Sue-Im Lee
Sue-Im Lee, Associate Professor of English, specializes in contemporary U. S. fiction and Asian American literature. Her book, A Body of Individuals: The Paradox of Community in Contemporary Fiction (2009), examines the novels of Toni Morrison, Richard Powers, Karen Tei Yamashita, Lydia Davis, Lynne Tillman, and David Markson, in dialogue with postmodern theories of community. She has co-edited, with Rocio Davis, Literary Gestures: The Aesthetic in Asian American Writing (2005). She has published, or has forthcoming, essays on Theresa Hak Kyung Cha and realism, role of irony in contemporary fiction, and Carlos Bulosan and self-generated craft in Asian American fiction.
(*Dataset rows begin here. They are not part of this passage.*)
Q: What does r2SCAN give for MoMnAs (space group P-43m, No. 215) (-0.75% uniaxial strain along [110])?
A: The density of electronic states g(E) within roughly 0.4 eV on either side of the Fermi level is 0.396 states/eV per atom, the strain energy is 0.525 meV/atom and the uniaxial stress (tension positive) is -1.477 GPa.

Q: What does PBEsol give for CoPtNiGa (space group P4/nmm, No. 129)?
A: The calculated density is 12.87 g cm⁻³, the average nearest-neighbor distance is 2.505 Å, the cell parameter a is 3.817 Å, the c is 6.774 Å and the average nearest-neighbor distance at the 12-coordinate Co site is 2.542 Å.

Q: What does PBEsol give for MgCdCoAs<sub>2</sub>O<sub>8</sub> (space group P1, No. 1)?
A: The magnetization M is 0.2 Bohr magnetons per atom.

Q: What does MACE-MPA-0 (machine-learned potential) give for Fe<sub>5</sub>Pt<sub>4</sub>Ni (space group Pmmm, No. 47)?
A: The cell volume per atom is 14 A^3/atom.

Q: What does HSE06 give for cubic Na3AuTe2 (space group I4132, cubic) (+1.2% uniaxial deformation along [111])?
A: The calculated direct band gap is 2.950 eV, the strain energy is 0.298 meV/atom and the uniaxial stress (tension positive) is 0.299 GPa.

Task: estimate the PET-OMAD-S (machine-learned potential) result for Pd<sub>3</sub>Au<sub>2</sub>Ga<sub>2</sub> (space group C2/m, No. 12) (-3% uniaxial strain along [001], other dimensions held).
Answer: strain energy 8.799 meV/atom and uniaxial stress (tension positive) -6.330 GPa

Q: What does PBEsol+DMFT give for Mn<sub>3</sub>N<sub>2</sub> (trimanganese dinitride) (space group I4/mmm, No. 139) (+1% biaxial strain in the (001) plane) (remark: not the ground state)?
A: The maximum dynamically screened moment of a d shell in the paramagnetic state is 3.706 Bohr magnetons and the max. d-shell μ<sub>inst</sub> is 3.880 Bohr magnetons.

Task: estimate the WC result for Fe4PtNi3 (space group C2/m).
Answer: density of electronic states g(E) within roughly 0.2 eV on either side of the Fermi level 0.611 states/eV per atom, spin polarization near the Fermi level -44.08 % and maximum spin magnetic moment on a single atom 2.675 Bohr magnetons

When unstrained ScP (Fm-3m) is measured, the volume is 18.74 Å³/atom (diffraction).
Task: estimate the CHGNet 0.3.0 (machine-learned potential) result for ScP (scandium monophosphide) (space group P-6m2, No. 187) (-1.5% uniaxial strain along [11-20]).
Answer: cell volume per atom 20 A^3/atom

Task: estimate the TM result for Si (space group Ia-3) (-3% uniaxial strain along [110]).
Answer: strain energy 8.442 meV/atom and uniaxial stress (tension positive) -4.882 GPa

Task: estimate the PBEsol+DMFT result for Ru<sub>2</sub>Te<sub>3</sub> (space group R-3, No. 148).
Answer: maximum dynamically screened moment of a d shell in the paramagnetic state 0.113 Bohr magnetons, max. d-shell μ<sub>inst</sub> 1.422 Bohr magnetons and quasiparticle mass enhancement 1/Z 1.122

Q: What does HSE06 give for Hg<sub>3</sub>Zn<sub>3</sub>S<sub>4</sub>Se<sub>2</sub> (space group P3m1, No. 156) (-1.5% uniaxial strain along [11-20])?
A: The calculated energy gap is 0.7 eV.

Task: estimate the v2-sregTM result for D019 Ti3Sn (space group P63/mmc) (+0.75% uniaxial strain along [0001]) (remark: doubtful: the average over energy may be far from the value at the Fermi level itself, and can even change the other way).
Answer: density of electronic states g(E) within roughly 0.2 eV on either side of the Fermi level 1.092 states/eV per atom

Experiment gives Mg2C3 (C2/m) a = 4.831, b = 4.7 Å (synchrotron powder X-ray diffraction, on the paper's own axes) and a density of 2.58 g/cm³ (β, monoclinic).
Q: What does r2SCAN give for Mg<sub>2</sub>C<sub>3</sub> (dimagnesium tricarbide) (space group C2/m, No. 12)?
A: The cell parameter a is 4.774 Å, the lattice parameter b is 4.678 Å, the c is 5.011 Å, the calculated density is 2.592 g cm⁻³, the average nearest-neighbor distance is 1.687 Å and the β angle of the conventional unit cell is 104.3 deg.

Q: What does HSE06 give for LiNiC2O6 (space group R-3)?
A: The density of electronic states g(E) within roughly 0.2 eV on either side of the Fermi level is 0.104 states/eV per atom, the spin polarization near the Fermi level is 100 % and the maximum spin magnetic moment on a single atom is 1.560 Bohr magnetons.

Q: What does TASK give for CsRb<sub>3</sub>Gd<sub>4</sub>Se<sub>8</sub> (space group R-3m, No. 166)?
A: The maximum spin magnetic moment on a single atom is 6.774 Bohr magnetons.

In addition to her journal essays, her essays appear in Fiction's Present: Situating Contemporary Narrative Innovation (2005), Literature and Globalization: A Reader (2010), and New Horizons in the Analysis of World Narrative Fiction (2011). Her current book project, tentatively titled Looking for Art in Asian American Literature, unveils the implicit and sometimes contradictory theories of art underlying contemporary Asian American literary critical enterprise.
Lee regularly teaches undergraduate and graduate courses on 20th American literature, contemporary fiction, experimental fiction, women and fiction, and Asian American literature.